Fiona pours her honest self into each record over music that is composed to be able to morph with her, and compliment the changes she endures. Like a folk singer has his or her acoustic guitar, Fiona mainly has her piano, and she utilizes this piano to effectively produce blanket genres such as jazz and alternative rock that are flexible enough to be artistically crafted into ambitious pop, and flexible enough to be the backing tones to suit her personality and convey anything she may feel in her heart.
Fiona's relationship with listeners is a form of storytelling presented like that of folk singers.
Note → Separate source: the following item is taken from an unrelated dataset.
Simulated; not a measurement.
{"formula": "CrPa4O10", "space_group": "P-1", "property": "relaxed structure and formation energy", "method": {"name": "r²SCAN", "program": "dft", "known_error": "On compounds of Pa to Cm in our tests, with or without rVV10, it missed over 50 measured formation enthalpies by 0.07 to 0.08 eV per atom and 147 volumes by 2.2% on average. Its competing phases and elements may have used any of our builds. Put on one zero, their energies agreed within 0.13 meV per atom in nine of ten, but about one magnetic run in fifty ended in another state."}, "notes": ["A learned potential took the relaxation's first steps, and DFT finished it. No distortion of lower symmetry was looked for, except any that an order of spins or orbitals brings, so the crystal may be unstable against one.", "The values with spin–orbit coupling rest on a further run, with no atom moved and the spins started along c. All the others leave it out. With Pa to Cm we haven't tested the coupling's effect on the formation energy against measurement, and it can differ much between functionals and between programs.", "The hull is built from a list of measured and predicted phases of these elements, in the same method. Most of those were relaxed by a learned potential and then loosely by DFT, which in a few left the potential's cell as it was.", "In our tests the cohesive energies of 22 transition metals missed by 0.4 eV per atom on average, and a compound carries its elements' errors in proportion.", "In our tests the cohesive energies of Th to Cm missed by up to 1 eV per atom.", "The states at the Fermi level are averaged over about 0.1 eV.", "A label such as Pa1 counts that element's sites, in the structure's order.", "Few compounds of Pa have been made, so a missing competing phase is likelier than usual.", "A partly filled 5f shell has several states in r²SCAN, and a calculation can end in one that is up to 0.1 eV per atom above the lowest, with another gap and another ranking of the magnetic orders. An order of the 5f electrons can distort a crystal far more here than it really does: in our tests it strained a cubic one by 3.5%.", "The moments on protactinium are the spins alone, without the orbital moment, which opposes the spin and is usually as large or larger. The real moments on protactinium, and their order, may be quite different, or they may vanish.", "Protactinium has no stable isotope, so this crystal is radioactive.", "Without a U, r²SCAN can turn an insulating oxide or halide with moments into a metal.", "r²SCAN can give a metal moments that are too large, or that the real one lacks, and can choose the wrong order."], "caution": "Some of these results are doubtful; see the notes after them.", "structure": {"cell": {"a": 5.394, "b": 6.486, "c": 6.56, "alpha": 81.84, "beta": 66.62, "gamma": 68.4}, "sites": [["Cr", "1a", 0, 0, 0], ["Pa", "2i", 0.1954, 0.3967, 0.1923], ["Pa", "2i", 0.3971, 0.8056, 0.4], ["O", "2i", 0.0328, 0.084, 0.2933], ["O", "2i", 0.1288, 0.2897, 0.8998], ["O", "2i", 0.2427, 0.5069, 0.5093], ["O", "2i", 0.3884, 0.6785, 0.109], ["O", "2i", 0.4981, 0.1167, 0.3185]], "relaxed_in": "r²SCAN", "before_relaxation": {"source": "a calculated one from the Alexandria database", "space_group": "I4/m", "cell": {"a": 8.568, "c": 5.393}, "sites": [["Cr", "2a", 0, 0, 0], ["Pa", "8h", 0.2044, 0.3991, 0], ["O", "4d", 0, 0.5, 0.25], ["O", "16i", 0.1013, 0.2063, 0.2555]]}}, "values": {"formation_energy_eV_per_atom": -3.572, "energy_above_hull_meV_per_atom": 34, "cohesive_energy_eV_per_atom": 7.4, "band_gap_eV": 0.0, "states_at_fermi_level_per_eV_per_atom": 0.34, "unenhanced_sommerfeld_coefficient_mJ_per_K2_per_mol_of_atoms": 0.8, "density_g_per_cm3": 9.63, "volume_Å3_per_atom": 13.06, "magnetic_order": "ferromagnetic", "kind_of_order_is_decided_in_this_method": false, "net_moment_μB_per_formula_unit": 2.0, "formation_energy_with_spin_orbit_eV_per_atom": -3.596, "band_gap_with_spin_orbit_eV": 0.0, "states_at_fermi_level_with_spin_orbit_per_eV_per_atom": 0.64, "dimensions_of_bonding": 3, "is_polar": false, "nearest_neighbours_Å": {"Cr–O": 2.16, "Pa–O": 2.21}, "neighbours": {"Cr": "8 O (4 at 2.16 to 2.17 and 4 at 2.59 to 2.61 Å) [distorted CrO₈ cube]", "Pa1 and Pa2": "8 O at 2.21 to 2.45 Å [PaO₈ cube]", "O1 and O2": "1 Cr at 2.16 to 2.17 Å and 3 Pa at 2.32 to 2.45 Å", "O3": "4 Pa at 2.30 to 2.43 Å", "O4 and O5": "3 Pa at 2.21 to 2.32 Å and 1 Cr at 2.59 to 2.61 Å"}, "shortest_distances_of_other_pairs_Å": {"Cr–Pa": 3.65, "Pa–Pa": 3.67}, "lowest_mixture_of_other_formulas": [{"formula": "PaO2", "space_group": "Fm-3m", "share_of_atoms": 0.6, "formation_energy_eV_per_atom": -3.833, "structure_is_from": "the Materials Project"}, {"formula": "CrPaO4", "space_group": "Pbcn", "share_of_atoms": 0.4, "formation_energy_eV_per_atom": -3.265, "structure_is_by_analogy": true}], "energy_above_that_mixture_meV_per_atom": 34}, "notes_on_the_results": {"notes": ["Opposed spins lay about as low or lower in the rougher runs, and that order may not have been relaxed in the structure by which parallel spins then gained, so the kind of order isn't decided.", "The crystal's relaxation began in space group I4/m with 15 atoms in the primitive cell, and didn't keep that symmetry.", "Through its 8 O, Cr shares edges with 12 Pa. Through its 8 O, each Pa shares edges with 3 Cr and 9 Pa.", "The formation energy is relative to antiferromagnetic bcc Cr, tetragonal Pa and O₂ molecules.", "Another structure of this formula, one from Alexandria in space group I4/m, lies 10 meV per atom above the crystal.", "Its Fermi level lies about 0.4 eV above a gap of about 0.5 eV, with 2 electrons between them for every 15 atoms. r²SCAN puts the filled 5f levels of protactinium too high and the empty ones too low, which can close a gap, and then makes its magnetic order unreliable.", "Spin–orbit coupling's change in the states at the Fermi level is so large that it may come from a sharp peak in the density of states, and is then unreliable."]}, "run_times": {"relaxation_and_ground_state": ["The learned potential PET-OMat, first guess at the structure, which DFT may not use (15 atoms): 9 s on 4 vCPUs (Intel Xeon).", "r²SCAN single point, 5 runs (15 atoms, spin-polarised): from 13 s to 21 s (both of those: 81 k-points, light settings) on 4 vCPUs (Intel Xeon), summing to 90 s.", "r²SCAN single point, 10 runs (spin-polarised): from 15 s (30 atoms, 48 k-points, light settings) to 1.9 min (30 atoms, 324 k-points) on 16 vCPUs, summing to 7.4 min.", "r²SCAN relaxation, 5 runs (spin-polarised): from 12 s (15 atoms, 256 k-points, 5 steps) to 5.6 min (30 atoms, 120 k-points, 16 steps) on 16 vCPUs, summing to 12 min.", "r²SCAN single point with band energies, 3 runs (15 atoms, 504 k-points, spin-polarised): from 67 s (bands at 44 k-points) to 2.2 min (bands at 302 k-points) on 16 vCPUs (Intel Xeon), summing to 4.5 min.", "r²SCAN single point with density of states (15 atoms, 150 k-points, 1,200-point k-mesh for the density of states, spin-polarised): 30 s on 16 vCPUs (AMD EPYC).", "r²SCAN+SOC single point with density of states (15 atoms, 150 k-points, 1,200-point k-mesh for the density of states): 2.0 min on 16 vCPUs (AMD EPYC).", "Together these used 7.2 vCPU-hours."]}}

She is always in front, the music's position of power being an underlying vehicle to set the songs atmosphere as Fiona directs the main of the listener attention to her lyrics and delivery, never loosing the center spotlight. What's great about this is that Fiona never lets herself and what she's saying be swallowed and overpowered by a songs production or backing music like most female pop singers do by putting themselves on the same level as the music. Most female singers feel hindered and restrained by the guidelines the backing music is playing for them, so it's refreshing to hear somebody like Fiona Apple having dominance and control over the music, and herself a the unmistakable main priority.
This focus of herself and lack of equality between her and the music's creates songs that have the pitch of a raw session of venting and brooding, with every detail of all the anguish, or daunting sadness, or murky wallowing being brought out through her every aspect of her smokey and strongly defined voice. Fiona doesn't just randomly belt out long notes to show off talent, she twists and turns her voice to fittingly express every emotion she feels in these songs as much as possible, making every note she hits count as it should.
Fiona's music sounds like nothing else any other female pop singer is doing. It boasts a seamless fusion between jazz and alternative music through the creative and unique middle-man of a piano, all encompassed by an independent feel that feels open and spacious, yet focused and controlled. Fiona's piano is able to bring out all kinds of vibes ranging from sexuality, to lust, to depression, heartache, all frequently at the same time, and all with a performance that never plays the keys to the dramatic, it's always cool, suave and fragile.
Fiona is one of the only female pop vocalists to release an album in this modern age that is truly all about her, and not in a propped up or self-important way, but in an overwhelmingly human sense. And 'all about her' is how it should be, her music is under only her name after all. If only other female pop vocalists had this much of a natural and organic relationship of vulnerablility between their audience, while still being able to make ambitious music that deftly finds and blends the most compatible assets of genres and blends them together in original ways, and sounds as good as her voice does on top of it all.
Fiona is just herself on this album in every way, in her musical ideas, in her singing, and in her story-telling, and all creative and vocally mind-blowing while doing it. She has come back to the music scene years later and yet again proves that no other singer connects to her audience like her, no other singer is as jazzy as her, and no other singer still has this much independent imagination to back up her talent even after all of these years. All these kinds of things wrapped into one is sorely missed, and desperately needed more in pop music, and thankfully Fiona is powerful enough to have the potential to do it all single-handedly.